Of course, I'm pretty sure all the women in the ad were actually models/actresses. So in their true profession they were winners of a spot in the campaign. Most notably,
that's Ali MacGraw sitting in the front row.
Time - Sep 29, 1967
Some analysis by Kathleen Barry in
Femininity in Flight: A History of Flight Attendants —
Since the 1930s stewardesses had been ubiquitous in airline advertising. But by the 1960s they carried even more figurative weight as the embodiments of airlines' mass-marketed personalities. Gone were generic references to friendly staff alongside offers of specific services and amenities; in came promises of a hand-picked servant for every passenger.
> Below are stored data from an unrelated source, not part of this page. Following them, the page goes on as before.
Relaxed structures: IrPd2

Hydrostatic pressure was applied to IrPd2. The atoms and the lattice relaxed at each pressure.

IrPd2 (I4/mmm), relaxed in revTPSS (VASP):
{"group": "I4/mmm", "cell": {"a": 2.737, "c": 11.512}, "sites": [["Ir", "2a", 0, 0, 0], ["Pd", "4e", 0, 0, 0.3361]]}

IrPd2 (I4/mmm), at 4 GPa, relaxed in r2SCAN (VASP):
{"group": "I4/mmm", "cell": {"a": 2.742, "c": 11.541}, "sites": [["Ir", "2a", 0, 0, 0], ["Pd", "4e", 0, 0, 0.3362]]}

IrPd2 (I4/mmm), at 4 GPa, relaxed in PBEsol (VASP):
{"group": "I4/mmm", "cell": {"a": 2.72, "c": 11.461}, "sites": [["Ir", "2a", 0, 0, 0], ["Pd", "4e", 0, 0, 0.336]]}

IrPd2 (I4/mmm), at 8 GPa, relaxed in r2SCAN (VASP):
{"group": "I4/mmm", "cell": {"a": 2.729, "c": 11.479}, "sites": [["Ir", "2a", 0, 0, 0], ["Pd", "4e", 0, 0, 0.3359]]}

IrPd2 (I4/mmm), at 8 GPa, relaxed in PBEsol (VASP):
{"group": "I4/mmm", "cell": {"a": 2.709, "c": 11.401}, "sites": [["Ir", "2a", 0, 0, 0], ["Pd", "4e", 0, 0, 0.3357]]}

IrPd2 (I4/mmm), at 12 GPa, relaxed in r2SCAN (VASP):
{"group": "I4/mmm", "cell": {"a": 2.718, "c": 11.421}, "sites": [["Ir", "2a", 0, 0, 0], ["Pd", "4e", 0, 0, 0.3356]]}

IrPd2 (I4/mmm), at 12 GPa, relaxed in PBEsol (VASP):
{"group": "I4/mmm", "cell": {"a": 2.697, "c": 11.347}, "sites": [["Ir", "2a", 0, 0, 0], ["Pd", "4e", 0, 0, 0.3355]]}

IrPd2 (I4/mmm), at 12 GPa, relaxed in revTPSS (VASP):
{"group": "I4/mmm", "cell": {"a": 2.701, "c": 11.339}, "sites": [["Ir", "2a", 0, 0, 0], ["Pd", "4e", 0, 0, 0.3354]]}

Relaxed structures from a DFT study of gaseous nPrNH2; name: propylamine

They can include metastable forms and fragments. An ion may have rearranged or come apart. Learned potentials proposed many of the starting structures.

The neutral form of the molecule with SMILES CCCN (3 C, 9 H and 1 N atoms, singlet), relaxed in ωB97X-D3(BJ):
13
pbc="F F F"
C -1.741 -0.011 0.08
C -0.316 0.509 -0.1
C 0.746 -0.577 0.096
N 2.135 -0.149 -0.062
H -1.888 -0.425 1.092
H -1.965 -0.815 -0.641
H -2.486 0.786 -0.066
H -0.2 0.945 -1.109
H -0.123 1.331 0.613
H 0.561 -1.402 -0.614
H 0.638 -1.017 1.103
H 2.355 0.591 0.597
H 2.284 0.235 -0.989

The cation of the molecule with SMILES CCCN (3 C, 9 H and 1 N atoms, charge +1, doublet), relaxed in ωB97X-D3(BJ):
13
pbc="F F F"
C -1.752 -0.067 0.015
C -0.375 0.508 -0.29
C 0.741 -0.495 0.287
N 2.01 0.027 0.011
H -1.925 -0.168 1.096
H -1.905 -1.044 -0.466
H -2.506 0.629 -0.385
H -0.203 0.614 -1.371
H -0.223 1.488 0.188
H 0.609 -1.461 -0.223
H 0.588 -0.566 1.374
H 2.48 -0.156 -0.875
H 2.461 0.692 0.638

The neutral form of the molecule with SMILES CCC[NH] (3 C, 8 H and 1 N atoms, doublet), relaxed in ωB97X-D3(BJ):
12
pbc="F F F"
C 1.336 0.529 0.307
C 0.387 -0.662 0.207
C -1.053 -0.233 -0.048
N -1.205 0.414 -1.324
H 2.369 0.203 0.456
H 1.294 1.127 -0.606
H 1.064 1.176 1.147
H 0.7 -1.32 -0.609
H 0.424 -1.253 1.128
H -1.397 0.442 0.754
H -1.729 -1.104 -0.001
H -2.19 0.681 -1.412

The cation of the molecule with SMILES CCC[NH] (3 C, 8 H and 1 N atoms, charge +1, singlet), relaxed in ωB97X-D3(BJ):
12
pbc="F F F"
C 1.238 0.639 0.168
C 0.549 -0.712 0.037
C -0.914 -0.681 -0.132
N -1.604 0.399 -0.171
H 2.31 0.49 0.287
H 1.097 1.255 -0.725
H 0.89 1.188 1.047
H 0.934 -1.295 -0.812
H 0.734 -1.359 0.906
H -1.157 1.306 -0.085
H -1.464 -1.616 -0.231
H -2.612 0.386 -0.289

The anion of the molecule with SMILES CCC[NH] (3 C, 8 H and 1 N atoms, charge -1, singlet), relaxed in ωB97X-D3(BJ):
12
pbc="F F F"
C 1.328 0.52 0.293
C 0.365 -0.662 0.217
C -1.078 -0.209 -0.06
N -1.142 0.522 -1.288
H 2.369 0.2 0.435
H 1.239 1.098 -0.629
H 1.057 1.181 1.127
H 0.672 -1.322 -0.604
H 0.406 -1.244 1.152
H -1.389 0.36 0.865
H -1.702 -1.14 -0.016
H -2.126 0.695 -1.493

The neutral form of the molecule with SMILES CC[CH]N (3 C, 8 H and 1 N atoms, doublet), relaxed in ωB97X-D3(BJ):
12
pbc="F F F"
C -1.665 0.173 -0.298
C -0.28 0.472 0.271
C 0.723 -0.574 -0.091
N 2.056 -0.343 0.262
H -2.035 -0.789 0.07
H -1.636 0.124 -1.389
H -2.386 0.941 -0.008
H 0.065 1.449 -0.095
H -0.349 0.574 1.366
H 0.42 -1.617 -0.081
H 2.372 0.604 0.1
H 2.715 -1.013 -0.105

The anion of the molecule with SMILES CC[CH]N (3 C, 8 H and 1 N atoms, charge -1, singlet), relaxed in ωB97X-D3(BJ):
12
pbc="F F F"
C 1.276 0.666 0.056
C 0.267 -0.324 0.654
C -0.574 -1.057 -0.367
N -1.645 -0.194 -0.916
H 1.977 0.133 -0.595
H 1.84 1.21 0.829
H 0.757 1.41 -0.561
H -0.364 0.27 1.376
H 0.818 -1.057 1.262
H -1.064 -1.906 0.135
H -1.285 0.383 -1.665
H -2.002 0.466 -0.206
Relaxed structures: HfNAt

Sheets with different numbers of (001) layers were taken from layered HfNAt, stacked as in the bulk. Indices refer to the conventional cell of the ordered crystal (Pmmn). Each sheet stands free in vacuum, and its atoms and in-plane lattice relaxed.

HfNAt (Pmmn), relaxed in rVV10 (our DFT code):
{"group": "Pmmn", "origin": 2, "cell": {"a": 3.804, "b": 4.143, "c": 9.668}, "sites": [["At", "2b", 0.25, 0.75, 0.3351], ["Hf", "2a", 0.25, 0.25, 0.9144], ["N", "2b", 0.25, 0.75, 0.9749]]}

A sheet of HfNAt (Pmmn), 1 layer, relaxed in HSE06+D3 (VASP):
6
Lattice="4.0806 0 0 0 3.7313 0 0 0 19.479" pbc="T T F"
At 0 1.866 6.548
Hf 0 0 8.924
N 2.04 0 9.506
N 0 1.866 9.973
Hf 2.04 1.866 10.555
At 2.04 0 12.931

A sheet of HfNAt (Pmmn), 1 layer, relaxed in rVV10 (our DFT code):
6
Lattice="4.1405 0 0 0 3.8014 0 0 0 19.479" pbc="T T F"
At 0 1.901 6.498
Hf 0 0 8.91
N 2.07 0 9.498
N 0 1.901 9.981
Hf 2.07 1.901 10.569
At 2.07 0 12.981

A sheet of HfNAt (Pmmn), 1 layer, relaxed in r2SCAN+D3(BJ) (our DFT code):
6
Lattice="4.1006 0 0 0 3.7561 0 0 0 19.479" pbc="T T F"
At 0 1.878 6.541
Hf 0 0 8.921
N 2.05 0 9.502
N 0 1.878 9.977
Hf 2.05 1.878 10.558
At 2.05 0 12.938

A sheet of HfNAt (Pmmn), 2 layers, relaxed in HSE06+D3 (VASP):
12
Lattice="4.0814 0 0 0 3.7291 0 0 0 29.1478" pbc="T T F"
At 0 1.865 6.452
Hf 0 0 8.828
N 2.041 0 9.409
N 0 1.865 9.878
Hf 2.041 1.865 10.458
At 2.041 0 12.83
At 0 1.865 16.317
Hf 0 0 18.69
N 2.041 0 19.27
N 0 1.865 19.738
Hf 2.041 1.865 20.32
At 2.041 0 22.696

A sheet of HfNAt (Pmmn), 2 layers, relaxed in rVV10 (our DFT code):
12
Lattice="4.142 0 0 0 3.803 0 0 0 29.1478" pbc="T T F"
At 0 1.902 6.497
Hf 0 0 8.908
N 2.071 0 9.495
N 0 1.902 9.978
Hf 2.071 1.902 10.565
At 2.071 0 12.977
At 0 1.902 16.17
Hf 0 0 18.583
N 2.071 0 19.17
N 0 1.902 19.653
Hf 2.071 1.902 20.24
At 2.071 0 22.651

A sheet of HfNAt (Pmmn), 2 layers, relaxed in r2SCAN+D3(BJ) (our DFT code):
12
Lattice="4.1006 0 0 0 3.7567 0 0 0 29.1478" pbc="T T F"
At 0 1.878 6.525
Hf 0 0 8.901
N 2.05 0 9.48
N 0 1.878 9.955
Hf 2.05 1.878 10.536
At 2.05 0 12.917
At 0 1.878 16.231
Hf 0 0 18.612
N 2.05 0 19.192
N 0 1.878 19.668
Hf 2.05 1.878 20.247
At 2.05 0 22.623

An advertisement for Eastern from 1967, for instance, titled "Presenting the Losers," pictured a group of nineteen applicants whom the carrier had rejected for stewardess positions. The attractive, slender, and well-groomed "losers" were distinguishable from "winners" only by their frowns and lack of airline univorms. The text explained that they "were probably good enough to get a job practically anywhere they want," but that because of its high standards of appearance, intelligence, and personality, Eastern turned down nineteen desirable candidates for every exemplary one hired. With mock defensiveness, the ad read, "Sure, we want her to be pretty... don't you? That's why we look at her face, her make-up, her complexion, her figure, her weight, her legs, her grooming, her nails and her hair." In addition, Eastern boasted, it screened each applicant for "her personality, her maturity, her intelligence, her intentions, her enthusiasm, her resiliency and her stamina." With such an exhaustive list of qualifications, readers may have marveled (or doubted) that women so wondrous existed, let alone would serve them on Eastern.